Well....here's the simple truth. Their budget each year....from the federal government side....amounts to about half-a-percent to one-percent of their budget. On this alone....they could give it entirely up.
But here's two odd things which are never discussed. First, around 2-to-3 percent of the remaining budget comes from state budgets and local city budgets. If the fed guys left the table, and then a dozen states realized that they could also leave the table....then you'd have two percent minimum missing from the budget.
Second...through various other fund vehicles....state public channels are funded by the federal machine and the states.

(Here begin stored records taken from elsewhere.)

Li₂TlGaTe₄ (I-4), uniaxial [001] strain of -1% by r2SCAN -> static dielectric constant 11.5
RuRh₃Pt₄ (P4/mmm) by HSE06 -> volume 14.5 Å³/atom
NaKSeS (P3m1) by WC -> electron effective mass 0.23 m_e
Ca₂AuB (R3m) by HSE06 (remark: doubtful: it includes the strain energy of another functional's geometry) -> formation energy -0.07 eV/atom
Rb2TeO2F4 (I4/m) by PBEsol -> bulk modulus 13 GPa
K2NiF4-type Ba₂SnO₄, +1.6% isotropic strain within the (001) plane by rigid-ion Morse (force field) -> energy relative to the unstrained cell 5.278 meV/atom, mean in-plane stress, positive in tension 3.113 GPa
ZnO (R3m) by r2SCAN -> computed band gap 1.18 eV [measured: ZnO (hexagonal, P63mc): band gap 3.3 eV]
WTaGeSi3 (Cm) by LDA (remark: doubtful: it includes the strain energy of another functional's geometry) -> formation energy -0.38 eV/atom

Calculated properties

Compound & Case & Functional & Remark & Ti 2p core-level shift relative to the same atom in the defect-free structure [eV] \\
\hline
a-HfO2 between two TiN(001) contacts (5.2 extra O/nm²) & Ti atom (bonded to 5 N at 1.97 to 2.14 Å; 2.3 Å from the defect's centre; in the electrode's outer plane) at an O vacancy (2.1 Å into the amorphous HfO2 from the electrode's outer plane) in a stack & LAK ΔSCF on r²SCAN geometries & atoms' shifts narrowly missed their lab check; one small model of the interface; the stack has a lower, rebuilt form; includes a wider rearrangement of the stack; atoms move off their sites & -0.69 \\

Calculated properties

Au3Ga2Al, (001) slab, about 10 Å thick ({001} on the underlying tetragonal axes), with Ag for the outermost Au by r2SCAN meta-GGA -> calculated VBM–CBM gap 0.00 eV
ordered La2S0.5Se2.5 [No. 71], (100)-oriented surface, 8.6 Å film by HSE06 hybrid DFT -> calculated VBM–CBM gap 2.42 eV
Cr3N [No. 182], (11-20)-oriented surface, 11.5 Å film by HSE12s -> calculated VBM–CBM gap 0.00 eV
LaNiRuGe2 [No. 119], (100)-oriented surface, 10.2 Å film by DFT-LDA -> calculated VBM–CBM gap 0.00 eV
anticotunnite Li2O by DFT (PBEsol) -> calculated VBM–CBM gap 5.66 eV; vs lab value: Li2O (Fm-3m): band gap 8.0 eV (single crystal)
TlNi3O6 [No. 12], (010)-oriented surface, 12.7 Å film by DFT (PBEsol) -> calculated VBM–CBM gap 0.00 eV
Co3Ni [No. 166], (11-20)-oriented surface, 6.1 Å film by HSE03 -> calculated VBM–CBM gap 0.00 eV
ordered BaS0.25Se0.75 [No. 166], (11-20)-oriented surface, 9.2 Å film by HISS -> calculated VBM–CBM gap 3.13 eV
Cu3Sn [No. 139], (100)-oriented surface, 3.8 Å film by HSE06 hybrid DFT -> calculated VBM–CBM gap 0.00 eV; vs lab value: bulk Cu3Sn (phase not stated): band gap 0 eV (a metal, no gap)
Sr2Ag2In [No. 127], (100)-oriented surface, 8.1 Å film by HSE06 hybrid DFT -> calculated VBM–CBM gap 0.00 eV
Cu2CrS4 [I-42m], sheet, 1 layer by HSE06 hybrid DFT -> calculated VBM–CBM gap 1.25 eV
Hf5In2, (100) slab, about 13 Å thick ({211} on the underlying cubic axes), with Sc for the outermost Hf by HSEsol+SOC -> calculated VBM–CBM gap 0.00 eV
Zr2FeSi2 [No. 127], (100)-oriented surface, 6.1 Å film by DFT-LDA -> calculated VBM–CBM gap 0.00 eV
ordered Mg0.5Cd0.5S0.5Te0.5 [No. 160], (11-20)-oriented surface, 8.6 Å film by AM05 -> calculated VBM–CBM gap 1.92 eV
Li2ZrF6 [No. 162] by r2SCAN+D3(BJ)-ATM -> calculated VBM–CBM gap 7.50 eV
SrCaSi [P4/nmm] by DFT (PBEsol) -> calculated VBM–CBM gap 0.28 eV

{"formula": "SiClCH₃ adsorbed on the Si-terminated TaSi₂(101̄2) surface", "xc": "optB88-vdW//rev-vdW-DF2", "remark": "the same calculation in rev-vdW-DF2 missed its lab check", "formation energy relative to CH₄(g), SiH₄(g), HCl(g) and H₂(g) [eV]": -1.22}
{"formula": "Ta(HBr)NBr₃ adsorbed on (101̄1)-oriented ε-TaN terminated by nitrogen atoms", "xc": "optB88-vdW//rev-vdW-DF2", "remark": "the same calculation in rev-vdW-DF2 missed its lab check; some starts fell apart, so it may be short-lived", "E_f (vs. Ta(s), HBr(g), NH₃(g), H₂(g)) [eV]": -7.80}
{"formula": "fluorine substituting for oxygen in amorphous indium zinc oxide with In:Zn = 1:3", "case": "former O site (originally 3 × Zn at 1.95/1.99/2.04 Å, 1 × In at 2.08 Å), E_F at CB edge, vs. 1/2 F₂ and 1/2 O₂", "xc": "r²SCAN", "remark": "a learned potential made the glass; not checked against measurements; one site in one model; may include the glass's own relaxation", "formation energy in charge state +1 [eV]": -1.12}
{"formula": "chlorine incorporated in place of oxygen in the amorphous In₂O₃ network", "case": "O site with In nearest neighbors at 2.09, 2.14, 2.21 and 2.27 Å before doping, E_C − E_F = 0, energies referred to ½Cl₂ and ½O₂", "xc": "DD-PBE0", "remark": "a learned potential made the glass; not checked against measurements; one site in one model; a lower form of another sort isn't counted", "formation energy in charge state +1 [eV]": 1.98}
DFT results

| Compound | Symmetry | Case | Theory | Calculated direct gap E_g,dir [eV] | lab value |
|---|---|---|---|---|---|
| Y3Si6N11 | P4bm, tetragonal | - | DFT-PBE | 3.084 | - |
| Ba2ZrTiO6 | P4/mmm, tetragonal | under biaxial strain of +2% in the (001) plane | DFT-PBE | 2.230 | - |
| Hf3ZrO8 | P1 | -0.75% biaxial strain in the (001) plane | DFT (r2SCAN) | 4.905 | - |
| MgGeN2 (magnesium germanium nitride) | P3m1, trigonal | - | HSEsol | 1.225 | MgGeN2 (Pna21): band gap = 4.28 eV (film, optical transmittance) |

Simulation summary

orthorhombic AgSi (space group Immm, No. 71) by MS-PBEl => V/N 17 Å³/atom
orthorhombic HfAl₂N (space group Immm, No. 71) by DFT-PBEsol => K0 137 GPa
monoclinic Al₂RhRu₂Ti (space group P2/m, No. 10) by DFT-PBEsol => calculated band-gap energy 0.0 eV
tetragonal Ti₂ZrN₃ (space group P4/nmm, No. 129) by DFT-PBEsol => formation energy -1.9 eV atom⁻¹
trigonal Mo₂W₂Se₅Te₃ (space group P3m1, No. 156) by mTASK => electron effective mass 0.90 m_0
GeSi2 (space group P3m1), +1.2% uniaxial strain along [0001] by DFT (r2SCAN) => V/N 21 Å³/atom
CaAl2Ge2O8 (space group P-3), on the lattice of SrAl2Ge2O8 by SCAN => calculated min. direct gap 4.295 eV
rhombohedral Pb₂NaKBr₆ (space group R3, No. 146) by DFT (r2SCAN) => static relative permittivity 18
| crystal | space group | system | method | remark | result | measured |
|---|---|---|---|---|---|---|
| hcp Ir | P63/mmc | -3% biaxial strain in the (11-20) plane | MACE-MPA-0 (machine-learned potential) | - | energy relative to the unstrained cell 55.58 meV/atom; mean in-plane stress, positive in tension -20.97 GPa | - |
| SnMoSe4 | P2/m | - | rev-vdW-DF2 | - | lattice constant a 5.726 Å; lattice constant b 3.561 Å; lattice constant c 6.918 Å; density 6.254 g/cm³; mean distance to the nearest neighbour 2.580 Å; β of the conventional cell 92.97 ° | - |
| BInP2 | P-4m2 | - | r²SCAN | doubtful: the gap is so narrow that the bands may be crossed or inverted | calculated band gap 0.0 eV | - |
| Pt2Se6Sn | - | 2D slab | LDA | - | ionization energy 5.6 eV | - |
| Ba2FeNbO6 | P4/mmm | biaxial ε_∥ = +0.75%, (001) plane | GGA-PBEsol | - | magnetic moment 0.4 μB per atom | - |
| HfP2S6 | Fdd2 | +1% biaxial strain in the (001) plane | HSE06@PBE | - | calculated band gap 3.4 eV | - |
| BaO6PbSrTi | Pmm2 | - | GGA-PBE | - | formation energy -2.4 eV per atom | - |
| Cd2Hg3Se2Te3 | Imm2 | -1.5% biaxial strain in the (001) plane | GGA-PBEsol | - | energy relative to the unstrained cell 1.954 meV/atom; mean in-plane stress, positive in tension -0.631 GPa | - |
| InS | C2/m | +1% biaxial strain in the (001) plane | r2SCAN0 | - | calculated smallest direct gap 2.831 eV | unstrained InS (orthorhombic, Pnnm): smallest direct gap = 2.58 eV (single crystal, 10 K, optical absorption) |
| Eu2CdSi3 | Fddd | - | PBE+U | - | lattice constant a 8.512 Å; lattice constant b 14.76 Å; lattice constant c 18.36 Å | - |
| C14GeSi | Imm2 | biaxial ε_∥ = +1.5%, (001) plane | HSE06@PBE | - | calculated smallest direct gap 2.707 eV | - |
| Bi2GaTl | P4/mmm | - | GGA-PBEsol | - | formation energy 0.0 eV per atom | - |
| PtCuAl2 | P21 | +1.2% shear strain between [100] and [010] | SevenNet-0 (machine-learned potential) | - | energy relative to the unstrained cell 0.196 meV/atom; shear stress 0.360 GPa | - |
| 2H-GaSb | - | +1.2% strain applied along the [11-20] axis | GGA-PBEsol | - | lowest optical phonon at the zone centre (negative if imaginary) 37.20 cm⁻¹ | - |
| Pd4GeSi | P-6m2 | - | GGA-PBE | - | lattice constant a 4.251 Å; lattice constant c 5.708 Å; density 9.787 g/cm³; mean distance to the nearest neighbour 2.573 Å | - |
| CsKO | F-43m | (111)-plane biaxial strain: +1.6%, cell clamped out of plane | GGA-PBE | - | energy relative to the unstrained cell 1.508 meV/atom; mean in-plane stress, positive in tension 0.636 GPa | - |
Simulation summary

GGA-PBEsol gives intermetallic Co<sub>3</sub>NiPt<sub>4</sub> in P1 a mean interatomic distance between cobalt and its 12 nearest neighbouring atoms of 2.624 Å.
r²SCAN gives intermetallic CoNi<sub>3</sub>Cu<sub>4</sub> in Fmm2 a mean interatomic distance between cobalt and its 12 nearest neighbouring atoms of 2.501 Å.
r²SCAN predicts that intermetallic CrCo<sub>3</sub>Rh<sub>5</sub> in Imm2 has a mean interatomic distance between cobalt and its 12 nearest neighbouring atoms of 2.636 Å.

crystal	space group	case	functional	remark	result
MgHfIrZn	F-43m	-	HSE06	doubtful: it includes the strain energy of another functional's geometry	formation energy -0.54 eV/atom
rhombohedral Na₂CaGeCl₆	R3, No. 146	under biaxial strain of -2.25% in the (0001) plane	LDA	-	calculated band gap 3.88 eV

compound  symmetry  functional  result
LiTl2IrCl6  P-3m1  r²SCAN+rVV10 shifted to the HSE06 gap  ordinary-ray index of refraction at a wavelength of 589 nm 2.11; real part of the refractive index for E ∥ c at 589 nm 2.07
BaAlSi4O3N5  Cmc21  r²SCAN shifted to the HSE06 gap  refractive index n along [100] at λ = 589 nm 1.89; RI at 589 nm (along b) 1.83; real part of the refractive index for E ∥ c at 589 nm 1.85
C7H5NO5  P-1  r²SCAN+rVV10 shifted to the HSE06 gap  RI at 589 nm (vibration direction 48° from b) 1.47; refractive index n at 39° from [100] (λ = 589 nm) 2.04; principal refractive index at 589 nm (axis inclined 4° to c) 2.31
Ca4Bi6O13  Amm2  r²SCAN shifted to the HSE06 gap  refractive index n along [100] at λ = 589 nm 2.43; RI at 589 nm (along b) 2.28; real part of the refractive index for E ∥ c at 589 nm 2.26
KLiPb2Br6  R3  r²SCAN shifted to the HSE06 gap + spin-orbit coupling  ordinary-ray index of refraction at a wavelength of 589 nm 2.24; real part of the refractive index for E ∥ c at 589 nm 2.22
Na2TlInSe4  I-4  r²SCAN+rVV10 shifted to the HSE06 gap  ordinary-ray index of refraction at a wavelength of 589 nm 2.76; real part of the refractive index for E ∥ c at 589 nm 2.71
Na2MgO2  P21/c  r²SCAN shifted to the HSE06 gap  RI at 589 nm (along b) 1.64; principal refractive index at 589 nm (axis inclined 12° to c) 1.65; refractive index n at 17° from [100] (λ = 589 nm) 1.65
LiAgF2  C2/m  r²SCAN shifted to the HSE06 gap  principal refractive index at 589 nm (axis inclined 6° to c) 1.76; n(589 nm) nearly ⊥ bc 1.84; RI at 589 nm (along b) 1.89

DFT results

GdAuSn (F-43m) by r2SCAN => ρ_calc 10.23 g/cc, energy of cohesion 4.48 eV atom⁻¹
LiV3(BO3)2(CO3)2 (P-1) by r2SCAN => ρ_calc 3.65 g/cc, formation energy ΔEcp relative to the most competing phases 26 meV per atom, energy of cohesion 6.12 eV atom⁻¹
tetragonal K4Rb2Kr3Te3 (I4/mmm) by r2SCAN => ρ_calc 3.42 g/cc, formation energy ΔEcp relative to the most competing phases 50 meV per atom, energy of cohesion 1.86 eV atom⁻¹
hexagonal La3LiAs2Te3 (P63/mcm) by PBE => ρ_calc 6.59 g/cc, energy of cohesion 4.38 eV atom⁻¹, density of states at the Fermi level 0.20 per eV per atom
orthorhombic RbBrCl2 (Pnma) by r2SCAN+rVV10 => ρ_calc 3.26 g/cc, formation energy ΔEcp relative to the most competing phases -69 meV per atom, energy of cohesion 2.53 eV atom⁻¹
Cs4Cd2I3Br5 (P1) by r2SCAN+rVV10 => ρ_calc 4.22 g/cc, formation energy ΔEcp relative to the most competing phases 29 meV per atom, energy of cohesion 2.78 eV atom⁻¹
BiCdS2Br (C2/m) by r2SCAN+rVV10 => ρ_calc 6.24 g/cc, formation energy ΔEcp relative to the most competing phases -21 meV per atom, energy of cohesion 3.03 eV atom⁻¹
triclinic SbCl5·H2O (P1) by optB86b-vdW => ρ_calc 2.58 g/cc, formation energy ΔEcp relative to the most competing phases 104 meV per atom
cubic AuCs (Fm-3m) by PBE => ρ_calc 5.34 g/cc, energy of cohesion 2.19 eV atom⁻¹; vs experiment: AuCs (CsCl type, Pm-3m): density 7.065 g/cm³
cubic NiReTaHf (F-43m) by r2SCAN => ρ_calc 15.67 g/cc, energy of cohesion 6.95 eV atom⁻¹, density of states at the Fermi level 0.883 per eV per atom
hexagonal Fe3GeAs2 (P-62m) by r2SCAN => ρ_calc 7.21 g/cc, formation energy ΔEcp relative to the most competing phases 78 meV per atom, energy of cohesion 3.96 eV atom⁻¹, density of states at the Fermi level 0.47 per eV per atom
trigonal Tc2UC2 (P-3m1) by r2SCAN => ρ_calc 12.11 g/cc, formation energy ΔEcp relative to the most competing phases 116 meV per atom, energy of cohesion 6.76 eV atom⁻¹, density of states at the Fermi level 0.85 per eV per atom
Simulation summary

[PBEsol+DMFT] Ru₂IrO₆ in P3̄m1, #164, +1.6% biaxial strain in the (0001) plane: largest local d moment surviving at long times in the paramagnet = 0.094 μ_B, largest equal-time local magnetic moment of any d shell = 1.283 μ_B, quasiparticle mass enhancement 1/Z = 1.108
[GGA-PBEsol] Co₆BGa₂ in P6̄2m, #189, spins ferromagnetic: electronic DOS in a window of about ±0.2 eV centered on the Fermi energy = 1.298 states/eV per atom, spin polarisation near the Fermi level = -58.69 %, largest atomic spin magnetic moment = 1.099 μ_B
[r2SCAN+rVV10] NbMo₂PtSe₈ in P2/m, #10: V/N = 21.6 Å³ per atom
[r²SCAN] A15 V₃Ge, +3% uniaxial strain along [110]: V/N = 13.4 Å³ per atom [observed: unstrained V3Ge (Pm-3n): volume 13.61 Å³/atom (diffraction)]
[GGA-PBEsol] CsAuF₄ in P4/mmm, #123: formation energy per atom = -1.60 eV atom⁻¹
[GGA-PBEsol] GaAl₄N₂As₃ in I4̄m2, #119, on the lattice of InAl4N2As3: C44 = 63.60 GPa, Poisson's ratio (Hill) = 0.263, polycrystalline longitudinal sound velocity = 5.997 km s⁻¹, polycrystalline transverse sound velocity = 3.403 km s⁻¹, Debye temperature from elastic wave velocities = 433.2 K
[r²SCAN] BaZrO₃ in R3̄, #148: Voigt–Reuss–Hill shear modulus = 42.62 GPa, VRH Young's modulus = 112.9 GPa, C11 = 206.9 GPa, C12 = 108.3 GPa, C13 = 61.24 GPa, C33 = 133.4 GPa [observed: BaZrO3 (Pm-3m): shear modulus 97.2 GPa (polycrystal, 96% dense, 298 K), Young's modulus 243 GPa]
[HISS+SOC] C₄H₄N₆O₅ in P2₁/c, #14 (remark: doubtful): harmonic mean of the directional hole effective masses = 3.908 m_e
[PET-OMat-S (machine-learned potential)] AgZn₂GaSe₄ in I4̄2m, #121: V/N = 24.7 Å³ per atom
[HSE] RuPtCu₂Al₂ in Fmm2, #42: theoretical band gap Eg = 0.00 eV
[SevenNet-l3i5 (machine-learned potential)] PtMg7 in Fm-3m: lowest zone-center optical phonon frequency (negative if imaginary) = -28.80 cm^-1
[GGA-PBEsol] ordered Sc₀.₆In₀.₄N in Immm, #71, +1.5% biaxial strain in the (100) plane: theoretical min. direct gap = 0.880 eV
[HISS] ordered Cs₀.₅Na₀.₅MgSb₀.₇₅As₀.₂₅ in I4mm, #107: Debye temperature from elastic wave velocities = 169.1 K
[HSE] Cs2AuBi in Cmcm, -1.5% biaxial strain in the (001) plane: theoretical min. direct gap = 1.308 eV, strain-induced change in total energy = 1.582 meV/atom, mean in-plane stress (negative in compression) = -0.381 GPa
[r²SCAN] Pb2HgS3 in Immm: lattice constant a = 4.088 Å, cell length b = 5.963 Å, lattice constant c = 12.22 Å, mass density = 7.926 g/cc, avg. NN distance rNN = 2.817 Å
[r²SCAN] 2H-AgAlO₂, +2.4% biaxial strain in the (11-20) plane, other dimensions held: median photon energy hν for optical transitions = 5.054 eV, strain-induced change in total energy = 17.05 meV/atom, mean in-plane stress (negative in compression) = 10.02 GPa
[r²SCAN] ordered Hf₀.₇₅Ti₀.₂₅P in P6̄m2, #187: V/N = 17.3 Å³ per atom
[PET-OMat-S (machine-learned potential)] Al₂B₃As₃Sb₂ in Imm2, #44: bulk modulus B0 = 82 GPa
[MACE-MPA-0 (machine-learned potential)] CuAl2-type FeGe₂, +2% uniaxial strain along [100]: V/N = 14.8 Å³ per atom
[MACE-MPA-0 (machine-learned potential)] beta-Li3TaO4 in C2/c, -1% uniaxial strain along [001]: strain-induced change in total energy = 0.513 meV/atom, axial stress under uniaxial loading (tensile positive) = -1.653 GPa
[HSE06+D3] β-acetonitrile (C₂H₃N) in Cmc2₁, #36, at 4 GPa: d_max from N to its first coordination shell = 1.153 Å, change in cell volume = -19.34 %
[OFR2] AgSc4AlSe8 in P-42m, +1.2% uniaxial strain along [100]: harmonic mean of the directional hole effective masses = 1.313 m_e
[r2SCAN+rVV10] Cs3SO4Br in P-43m: formation energy per atom = -1.94 eV atom⁻¹
[LDA] ordered Ge₀.₈₇₅Sn₀.₁₂₅ in P4̄3m, #215: theoretical band gap Eg = 0.00 eV [observed: Ge0.875Sn0.125 (alloy, Fd-3m): band gap 0.49 eV (film, 4 K, photoluminescence peak)]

{"compound": "InGaZnO4 with an amorphous structure", "system": "O atom (of a hydroxyl; neighbours In at 2.15 Å (which has 6 O), In at 2.25 Å (6 O), In at 2.51 Å (6 O); H at 0.991 Å; 0.99 Å from the defect) at interstitial H (charge +1; as a hydroxyl; nearest metals In at 2.5 Å, In at 2.7 Å, Ga at 2.7 Å, Ga at 2.9 Å and In at 3.1 Å)", "method": "LAK with a full core hole on r2SCAN geometries", "remark": "such values missed their lab check; a learned potential made the glass", "chemical shift of the O K absorption edge onset vs. the same atom with the defect absent [eV]": 2.33, "O K-edge XAS spectral centroid relative to that of the same atom in the absence of the defect [eV]": 1.12}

Calculated properties

Compound & System & Functional & Remark & Electron affinity [eV] \\
\hline
MoSTe & sheet & DFT-r2SCAN & doubtful & 3.5 \\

Computed values

| compound | space group | method | result | measured |
|---|---|---|---|---|
| Zr2Ag | I4/mmm | GGA-PBE | a 3.260 Å; lattice parameter c 12.135 Å | a = 3.246, c = 12.004 Å (X-ray powder diffraction) |
| KSbSe2 | P-1 | LDA | a 6.257 Å; lattice parameter b 6.242 Å; lattice parameter c 12.218 Å; unit cell angle ∠(b, c) 99.73 deg; angle between the a and c axes 98.89 deg; unit-cell parameter γ 102.81 deg | - |
| rhombohedral sulphur | R-3 | HSEsol | a 10.636 Å; lattice parameter c 4.467 Å | a = 10.818, c = 4.28 Å |
| K2FeGe3Se8 | P2_1 | GGA-PBEsol | computed VBM–CBM gap 0.00 eV | band gap = 1.95 eV (monoclinic) |
| CdCl2-type manganese dichloride | - | RPBE | a 3.776 Å; lattice parameter c 21.705 Å | a = 3.679, c = 17.47 Å (CdCl2 type) |
| Na3Sn2ClF6 | R-3c | LAK | mean atomic volume 16.9 Å3/atom | - |
| chromium aluminum carbide MAX phase | P6_3/mmc | GGA-PBEsol | spin contribution to the Cr magnetic moment 0.00 Bohr magnetons; spin contribution to the C magnetic moment 0.00 Bohr magnetons | - |
| monoclinic gallium(II) telluride | - | BEEF-vdW | formation energy per atom -0.38 eV per atom | formation enthalpy = -78 kJ/mol, or -0.40421 eV/atom (298 K, calorimetry) |
| rhombohedral LaAlO3 | R-3c | r²SCAN, at 300 K with vibrations | mean atomic volume 11.0 Å3/atom | volume = 11.05 Å³/atom (diffraction) |
| D023 zirconium trialuminide | - | optB86b-vdW | mean atomic volume 17.3 Å3/atom | volume = 17.34 Å³/atom (diffraction) |
| spinel mercury chromium sulfide | - | r²SCAN0 | a 10.275 Å | a = 10.256 Å (normal cubic spinel, 300 K, powder XRD) |
| alpha-silver gallium oxide | - | HSEsol | formation energy per atom -1.35 eV per atom | - |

For example, from the state of Tennessee....there are 11 public radio stations.
For example, from the state of Kentucky, there are 12 public radio stations.
NPR does a word game where they make it think that it's really not that much that comes from the federal government. On these state contributions....it's possible that some or even half of their budget to the local stations....really come from a grant or two....from the federal government.
If the funding was drastically cut? You'd have people all bothered that their favorite network was cut, but it wouldn't really be the end of the world....because NPR is mostly news, and you get everything from your commercial networks. It'd be different if NPR was literature, poetry, jazz or classical music (what they started out as, you know).
2 comments:
I have only listened to NPR on AM radio stations. Do they broadcast on FM? I think Ford Motor Co. Is going to stop including AM radio option in new vehicles.
99-percent are FM. I know that Boulder, CO has a AM station. Dinosaur-thing....in another decade...probably won't exist.